Fact Checking
Well-Known Member
I think the worries about production are mostly gone now. Deliveries, too. I think the real remaining issue is profitability. Everyone expects that there is a big demand for the Model 3 SR. Musk has already indicated that Tesla can't make that car at a decent profit, so high deliveries just mean more red ink. Having many cars in the pipeline to Europe won't help, even though people will understand it.
Note that the SR+ is +$2,500 over the SR, a big chunk of which is profit margin - and SR+ take rate appears to be very high. (It's a really good deal as well.) 75% of Model 3 buyers also select a color other than black, which adds another $1,500. That's a ~$3,000 cash margin improvement over the $35k entry model margin straight away, just in the SR/SR+ space.
But there's another, very important point that I think many have missed: my guess is that a big reason why Elon was noncommittal about SR margins is the significant fixed-size depreciation and amortization overhead.
The background is that Tesla just built the new Standard Range battery pack assembly line at the Gigafactory, a Grohmann Machine the size of a football field. That was probably significant capex cash expense, and once they start selling products they'll have to start amortizing the line, and they'll probably do it on the usual straight line basis.
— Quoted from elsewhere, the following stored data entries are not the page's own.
When an oxygen interstitial defect (O$_{\mathrm{i}}$) in GaN (gallium(III) nitride) (charge -1, spin 1/2, about Cs symmetry, nucleus: Ga with 5 N at 1.97 to 2.27 Å, 2.27 Å from the atom with the most spin) is calculated with DD-PBE0 on HSE06 geometries (remark: this charge is never the stable one), the quadrupole coupling eQVzz/h of ⁶⁹Ga is 11.3 MHz and the net spin on the atom (in its Voronoi cell) is 0.007 electrons.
Crystal, Symmetry, Functional, Conduction-band effective mass [m_e]
NaMo₂O₂(PO₄)(P₂O₇), "P1̄, no. 2", r²SCAN+U, 27.00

DFT results

SbSO [I4/mmm], -2% uniaxial strain along [110] by PET-MAD-S 1.6 (machine-learned potential) -> wavenumber of the lowest-lying optical phonon at the Brillouin zone centre (negative if imaginary) -51.89 cm^-1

This necessarily means that the initial GAAP margins on SR and even SR+ will be awful: if the new line has cost them $200m and they are amortizing it over 10 quarters then the straight-line A&D cost is around $20m per quarter. If they deliver 2,000 units this quarter then that's a per unit GAAP overhead of $10,000 (!), which results in significantly negative margins. They'll have to get up to the ~2-3k units/week, 25k-40k units/quarter volume to reduce this GAAP expense to a tolerable $500-$800 range. That is not going to happen until the summer.
(Maybe @brian45011, @ReflexFunds and @schonelucht can confirm.)
So what I'd concentrate on for the SR and SR+ in Q1 financial metrics is the cash margin, with warranty reserves and other high probability future costs imputed as a cash expense, and I think Elon already confirmed that even the base $35k sales are generating cash for Tesla. That's what matters as long as Tesla is cash flow positive - scaling up SR volume this year will solve the GAAP space margins and profit metrics.